With word-of-mouth, the movie could end up grossing close to $200 million — especially given that the next family film, Disney’s “Mr. Peabody & Sherman,” isn’t due until March. “The Lego Movie” opening surpasses “Ride Along,” which broke January box office records by taking in about $48 million on the four-day Martin Luther King Day weekend last month.
The “Lego” success is a major win for Warner Bros., which isn’t a huge player in animation. The studio said it financed the film for about $60 million, a sum considered cheap for a genre in which movies cost upward of $150 million to produce. Warner’s hasn’t released an animated film since 2011, when its “Happy Feet Two” ended with a lackluster $64 million domestically.
The strong performance of “The Lego Movie” all but guaranteed a sequel — one that could even prove competitive enough to open in the summer or holiday season, said Dan Fellman, the studio’s president of domestic distribution.
“Animation is a big part of our business, and as a market leader in the industry we should be in that footprint,” he said. “The Lego brand is cherished all over the world, and you’ll see a lot more from us down the road.”

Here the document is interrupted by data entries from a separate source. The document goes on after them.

Co 3.962 0.001 -11.245
Si 1.98 1.979 -11.223
Si 5.936 1.979 -11.208
Si 5.934 5.933 -11.226
Co 7.874 -5.93 -9.911
Co 5.94 -3.954 -9.856
Co 3.963 -1.967 -9.867
Co 1.982 -0.028 -9.919
Co 5.928 -0.004 -9.867
Co 3.988 1.979 -9.919
Co 5.93 3.962 -9.866
Co 7.906 5.938 -9.866
Co 1.982 -5.929 -8.42
Al 3.951 -3.936 -8.419
Co 1.979 -1.963 -8.419
Co 5.934 -1.976 -8.42
Al 0.046 0.023 -8.419
Al 3.933 0.037 -8.419
Al 7.902 0.004 -8.419
Cu 1.981 1.979 -8.42
Co 5.924 1.978 -8.419
Al 0.037 3.926 -8.419
Al 3.933 3.92 -8.419
Al 7.903 3.956 -8.419
Co 1.979 5.921 -8.419
Co 0.005 -5.928 -6.978
Co 1.979 -3.953 -6.978
Co 3.964 -1.967 -6.971
Co 5.928 -0.005 -6.971
Co 0.004 5.928 -6.981
Co 1.982 -0.028 -6.92
Co 3.987 1.979 -6.92
Co 1.981 3.993 -6.927
Co 0.001 -3.949 -5.617
Co 3.961 -3.949 -5.623
Si 1.981 -1.977 -5.632
Co 0.001 -0.001 -5.601
Co 3.962 0.001 -5.594
Si 1.98 1.979 -5.615
Si 5.936 1.979 -5.632
Co 0.001 3.959 -5.608
Co 1.982 -3.915 -4.298
Co 0.005 -1.98 -4.244
Co 3.957 -1.982 -4.244
Co 1.98 -0.004 -4.241
Co 5.943 0.004 -4.243
Co 0.004 1.98 -4.247
Co 3.964 1.981 -4.24
Co 1.979 3.956 -4.247
Co 0.001 -0.001 -0.01

Cu in place of one Al atom (Al7Co48CuSi8, net moment 74.2 μB), relaxed in r2SCAN:
64
Lattice="0 7.908 -5.6139 7.908 0 -5.6139 0 -7.908 -5.6139" pbc="T T T"
Co 5.962 -1.948 -14.034
Co 5.956 1.958 -14.033
Co 5.935 -3.945 -12.591
Co 3.965 -1.974 -12.591
Co 1.973 0 -12.578
Co 5.927 -0.001 -12.587
Co 3.965 1.982 -12.586
Co 5.932 3.949 -12.585
Si 5.927 -1.983 -11.197
Co 0.004 0.002 -11.187
Co 3.958 0.002 -11.226
Si 5.928 1.986 -11.211
Co 3.958 3.956 -11.22
Co 5.932 -3.959 -9.867
Co 3.951 -1.977 -9.867
Co 1.989 0.005 -9.866
Co 5.943 0.004 -9.874
Co 3.951 1.979 -9.862
Co 5.935 3.963 -9.862
Co 1.982 -5.928 -8.419
N -12.462 -16.972 -12.455
N -10.209 -14.709 -12.475
N -7.958 -12.453 -12.477
N -14.698 -10.213 -12.479
N -10.179 -10.183 -12.463
N -12.445 -7.958 -12.483
N -14.808 -14.811 -12.371
N -16.971 -12.448 -12.442
N -12.368 -12.377 -12.379
N -5.65 -10.19 -12.449
N -7.956 -7.949 -12.428
N -10.201 -5.638 -12.443
Ga -6.819 -13.483 -11.367
Ga -13.475 -6.818 -11.377
Ga -11.325 -18.095 -11.312
Ga -11.31 -13.583 -11.308
Ga -18.098 -11.32 -11.312
Ga -13.575 -11.315 -11.311
Ga -9.075 -11.328 -11.339
Ga -4.502 -11.272 -11.275
Ga -11.326 -9.075 -11.344
Ga -6.777 -9.059 -11.316
Ga -9.07 -6.768 -11.318
Ga -4.545 -6.817 -11.291
Ga -11.282 -4.493 -11.275
Ga -6.818 -4.544 -11.294
N -7.847 -10.281 -10.277
N -14.63 -7.98 -10.265
N -10.283 -7.845 -10.277
N -10.242 -16.874 -10.229
N -12.475 -14.709 -10.212
N -7.974 -14.65 -10.247
N -14.695 -12.488 -10.216
N -5.653 -12.452 -10.184
N -10.185 -12.447 -10.193
N -16.861 -10.252 -10.241
N -12.437 -10.192 -10.195
N -5.67 -7.935 -10.167
N -7.938 -5.668 -10.169
N -12.46 -5.646 -10.184
N -3.377 -10.156 -10.15
N -10.162 -3.371 -10.15
Ga -9.083 -13.547 -9.056
Ga -11.338 -11.346 -9.065
Ga -6.78 -11.315 -9.052
Ga -13.538 -9.085 -9.068
Ga -11.317 -6.775 -9.058
Ga -2.325 -6.76 -9.067
Ga -4.531 -4.543 -9.068
Ga -6.753 -2.34 -9.083
In -9.055 -9.053 -9.047
Ga -4.536 -9.044 -9.041
Ga -6.77 -6.767 -9.037
Ga -9.049 -4.533 -9.046
N -10.282 -14.625 -7.962
N -14.605 -10.303 -7.981
N -12.459 -12.477 -7.947
N -7.961 -12.429 -7.944
N -5.671 -10.169 -7.93
N -12.432 -7.958 -7.949
N -3.392 -7.927 -7.924
N -10.171 -5.67 -7.932
N -5.642 -5.642 -7.909
N -7.927 -3.391 -7.929
N -10.284 -10.282 -7.84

Written and directed by Phil Lord and Chris Miller — creators of the “Cloudy With a Chance of Meatballs” franchise — “The Lego Movie” was made with cooperation from the world’s second-biggest toy company. The film follows an upbeat construction worker (voiced by Chris Pratt) who is whisked away from his humdrum job by a nonconformist (Elizabeth Banks) for an adventure.
Filmgoers over age 18 constituted 59 percent of the audience, indicating that “The Lego Movie” successfully drew adults as well as children. About 55 percent of the audience was male. About 35 percent of those who saw the film were willing to shell out a few extra bucks to watch it in 3-D. (NOTE: To watch the trailer, click HERE.)
Meanwhile, George Clooney’s latest directorial effort, the World War II tale “The Monuments Men,” had a respectable premiere weekend of $22.7 million. The only other film debuting nationwide this weekend, the teen fantasy “Vampire Academy,” showed no signs of life, with a dismal $4.1 opening.
An older crowd settled in for “The Monuments Men.” About 75 percent of the audience for the Sony Pictures and 20th Century Fox co-production was older than 35, about equally split between men and women. The film earned a B-plus CinemaScore and will need to generate strong buzz if it is to make up for its $70 million budget.
The film’s opening is the best by far for Clooney, who co-wrote the script with producing partner Grant Heslov. Of the four films the actor directed previously, the biggest hit was the 2011 political thriller “The Ides of March,” which launched with $10.5 million and went on to gross $41 million.
“Adults have a lot of love for George in terms of what he represents and the films he has chosen to embrace,” said Rory Bruer, Sony’s distribution president. “He has the whole package going for him.”
As with “Ides,” Clooney also acts in “Monuments Men,” which follows a motley crew of older, out-of-shape men trying to recover art stolen by the Nazis. Despite an all-star cast that includes Matt Damon, Cate Blanchett and Bill Murray, the picture has largely been panned by critics. Initially thought to be an awards contender, the movie was set for release in December, but then Sony pushed the film’s opening to a less competitive time of year.
“Vampire Academy,” based on the 2007 young-adult novel about a high school filled with blood-sucking students, failed to generate big numbers. Those who did see the Weinstein Co. release this weekend were, not surprisingly, female (77 percent of the audience) and young (53 percent were younger than 25). The film was unable to bring in the modest $10 million that industry tracking had predicted.